Asian Bond Demand Suddenly Drying Up

Asian bond issuance had investment banking firms quite happy through the first half of calendar year 2013. The fees on these transactions and issuances produced a significant stream of revenue that kept bankers quite busy. However, the winds seem to have changed, taking their signal from the U.S. Federal Reserve’s own stepping away from the bond market. Central banks and big institutions in foreign countries often tend to pay attention to international markets, so the U.S. move, scheduled to occur by 2014, may have already started a ripple effect across different markets.

Changes in Flow

The demand and movement of bond issuance that has occurred mid-year was not a gradual change. As of early June, bond issuance activity in the Asian market suddenly froze off and disappeared. Mergers subsequently died off as well. The last big movement was by China Huaneng Group in the first week of June, which generated a $400 million bond issuance.

The amount of revenue involved is no chump change either; fees in the first half of the year generated $3.6 billion for bankers, which is sizeable, but it is also the lowest level of fees collected since 2009. The various revenue charges that feed into this income includes debt arrangement fees, equity transactions, advice and assistance on mergers, and acquisitions.

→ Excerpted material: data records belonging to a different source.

{"formula": "YVO4", "sg": "#141", "xc": "DFT-HSE06", "static dielectric constant": 11.5, "experiment": "static permittivity 11.03 (polycrystal, microwave TE01δ resonator)"}
{"formula": "NdPO4", "sg": "P21/c", "xc": "RPBE", "static dielectric constant": 13.4, "experiment": "static permittivity 10.3 (ceramic, microwave frequency)"}
{"formula": "InBr", "sg": "#63", "xc": "DFT-PBEsol", "static dielectric constant": 41.3, "experiment": "static permittivity 34.7"}
{"formula": "double perovskite Sr2AlNbO6", "xc": "HSEsol", "static dielectric constant": 25.2, "experiment": "static permittivity 18.7 (polycrystal, 90 K, capacitance bridge)"}
{"formula": "chalcopyrite ZnSnP2", "sg": "I-42d", "xc": "DFT-r2SCAN", "static dielectric constant": 12.8, "experiment": "static permittivity 10 (chalcopyrite, 300 K)"}
{"formula": "hexagonal LiIO3", "xc": "HSEsol", "static dielectric constant": 7.6, "experiment": "static permittivity 6.6 (for longitudinal-wave transducer element)"}
{"formula": "aragonite CaCO3", "sg": "#62", "xc": "DFT-r2SCAN", "static dielectric constant": 9.1, "experiment": "static permittivity 8.67 (aragonite, at 1 MHz)"}
{"formula": "orthorhombic CaTa2O6", "xc": "revPBE", "static dielectric constant": 58.8, "experiment": "CaTa2O6 (phase not stated): static permittivity 21.2 (microwave dielectric ceramic)"}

Compound; Space group; Functional; Density of states N(E) averaged over approximately E_F ± 0.2 eV [states/eV per atom]; Average electron speed at the Fermi level [10⁵ m/s]
monoclinic Mo3Ir; P2/m; HSE06; 0.723; 5.126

First-principles data

the (101) tetragonal Co4RhTi5 surface in P4/mmm (thickness t = 11.5 Å) was studied in SevenNet-l3i5 (machine-learned potential), where its surface energy γ equals 1.66 J m⁻².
Computed values

Task: estimate the r2SCAN result for WMoIrPt (Pmmm) (remark: without LO-TO splitting).
Answer: top zone-centre optical mode 189 cm-1

Task: estimate the PBEsol result for Rh6SnSb (Fm-3m).
Answer: lowest ω_opt(Γ) (< 0 if imaginary) 78.76 cm-1, EPC constant λ 0.382 and mean free path of electrons at room temperature 4.460 nm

{"formula": "OSr", "sg": "P63/mmc, no. 194", "xc": "GGA-PBEsol", "energy relative to the rocksalt structure [meV/atom]": 73.88}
crystal, symmetry, case, theory, WF [eV]
Hf2TiGa2(100) slab, P4/mbm, d_slab = 10.4 Å, HSE06, 4.00
TiMoSi(001) slab, Pnma, d_slab = 12.0 Å, r2SCAN, 4.45
Hf6PtP2, P-62m, "(10-10) surface, 19.0 Å film", MS-B86bl, 3.72
Zr8Bi(001) slab, I4/mmm, d_slab = 6.3 Å, r2SCAN, 3.56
DFT results

| Crystal | Symmetry | System | Functional | Electron effective mass m* [m_e] |
|---|---|---|---|---|
| SnPtS4 | #164 | - | rVV10 | 0.41 |
| octalithium plumbate | #148 | under uniaxial strain of +1.6% in the [0001] direction, other dimensions fixed | r2SCAN | 0.68 |
| Bi4Se3Te3 | #6 | - | LDA | 0.12 |
| Mg3HgS2Se2 | Cm | - | LDA | 0.14 |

Simulation summary

SrCuGe3 (space group Fmm2) by HSE06 → cell volume per atom 20.2 A^3/atom
WIr3 (space group Pmmn) by r2SCAN → cell volume per atom 14.5 A^3/atom [observed: WIr3 (P63/mmc): volume 14.35 Å³/atom (diffraction)]
Hf7Ta (space group Im-3m) by HISS → cell volume per atom 22.4 A^3/atom
Sr4Zn3F14 (space group P-62m) by PBEsol → cell volume per atom 13.4 A^3/atom [observed: Sr4Zn3F14 (Cm): volume 13.49 Å³/atom (294 K, diffraction)]
ZrSOI2 (space group P-1) by HSE06+D3 → cell volume per atom 29.2 A^3/atom
Sc3GaN4 (space group P-43m) by LDA → cell volume per atom 13.1 A^3/atom
Sr2In3Bi2 (space group C2/m) by r2SCAN → cell volume per atom 32.3 A^3/atom
K2CeAg2S4 (space group C2/m) by r2SCAN → cell volume per atom 24.5 A^3/atom
Sc5IrIn4 (space group P4/mmm) by PBEsol → cell volume per atom 20.6 A^3/atom
Mg6Se2STe3 (space group P31m) by PET-MAD-S 1.6 (machine-learned potential) → cell volume per atom 29.2 A^3/atom
Sc4PN3 (space group Pm-3m) by PBEsol → cell volume per atom 13.0 A^3/atom
K5Rb3Th2Se8 (space group P1) by HSE06 → cell volume per atom 38.6 A^3/atom
Cd5S3Te2 (space group R3m) by r2SCAN → cell volume per atom 29.1 A^3/atom
Rh5SiGe2 (space group Pmc21) by MACE-MPA-0 (machine-learned potential) → cell volume per atom 14.1 A^3/atom
Sc4HfZr3Ir4Co4 (space group P-43m) by PET-OMat-S (machine-learned potential) → cell volume per atom 16.8 A^3/atom
Ba5SrZrO8 (space group Immm) by SevenNet-l3i5 (machine-learned potential) → cell volume per atom 21.0 A^3/atom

Computed values

When Tb$_{3}$GaO$_{6}$(110) surface (Cmc2$_{1}$, no. 36) is calculated with DFT-r2SCAN (remark: 4f levels left out), the ionisation energy is 5.54 eV.
When Ga$_{5}$As$_{3}$S$_{3}$(010) surface (Cm, no. 8) is calculated with r²SCAN+rVV10, the ionisation energy is 5.89 eV.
deposition of solid Ru from gaseous RuO₄ and N₂H₄ by RuO₄ + 8 N₂H₄ → Ru + 12 H₂ + 8 N₂ + 4 H₂O, with all other species gaseous / rev-vdW-DF2 (remark: this method missed its lab check, putting depositions too far uphill) / electronic energy change of the reaction, ΔE -8.09 eV / Gibbs reaction energy at 200 °C, all gases at 1 bar each -20.48 eV / Gibbs reaction energy at 300 °C, all gases at 1 bar each -22.40 eV / Gibbs reaction energy at 400 °C, all gases at 1 bar each -24.38 eV
deposition of solid Mo from gaseous Mo(PF₃)₆ and HCOOH by Mo(PF₃)₆ + 18 HCOOH → Mo + 18 CO₂ + 6 PH₃ + 18 HF, with all other species gaseous / optB88-vdW//rev-vdW-DF2 (remark: this method missed its lab check, putting depositions too far uphill) / electronic energy change of the reaction, ΔE 11.79 eV / Gibbs reaction energy at 200 °C, all gases at 1 bar each -5.42 eV / Gibbs reaction energy at 300 °C, all gases at 1 bar each -8.53 eV / Gibbs reaction energy at 400 °C, all gases at 1 bar each -11.65 eV
reaction RhF6(g) + 2 NH3(g) → Rh(s) + N2(g) + 6 HF(g) / r2SCAN+rVV10//rev-vdW-DF2 (remark: this method missed its lab check, putting depositions too far uphill) / electronic energy change of the reaction, ΔE -5.31 eV / Gibbs reaction energy at 200 °C, all gases at 1 bar each -8.22 eV / Gibbs reaction energy at 300 °C, all gases at 1 bar each -8.77 eV / Gibbs reaction energy at 400 °C, all gases at 1 bar each -9.33 eV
Simulation summary

According to DFT-r2SCAN, PoO2 (space group Pbcn, no. 60) has a ρ of 8.54 g/cm³, a decomposition energy ΔEd (compound minus competing phases) of 11 meV/atom and a cohesive energy of 3.69 eV atom⁻¹. In experiments on PoO2 (Fm-3m), the density is 8.9 g/cm³.
According to DFT-PBEsol, Na5CuO2Te (space group P4/mmm, no. 123) has a ρ of 3.06 g/cm³.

From the technical perspective, the windows for new bond issuances in Asian markets are few and far between now. Much of this has to do with market volatility, which has increased dramatically since the chatter from the U.S. Federal Reserve. Prior to this point, Asian markets were seeing regular activity in government bond sales, mainly due to the extremely low interest rate environment that existed up until mid-year 2013. However, as soon as the Federal Reserve began speaking about “tapering” in June 2013, interest rates shot up. That, in turn, has likely triggered a cost freeze across global markets.

Impact on Opportunities

For investment bankers that heavily rely on Asian markets for work, clients, and revenue streams, it’s high time to start adding other options to the portfolio – if one hasn’t already. The current market shift situation is showing strong signals of a drawback by Asian bond customers until the global central bank directions clear up. Once markets have a better idea of what the U.S. Federal Reserve is doing, as well as Asian central banks, additional bond issuance decisions will come into line accordingly. However, until then, work could conceivably be dry, with little demand for new deals or bond projects for a while.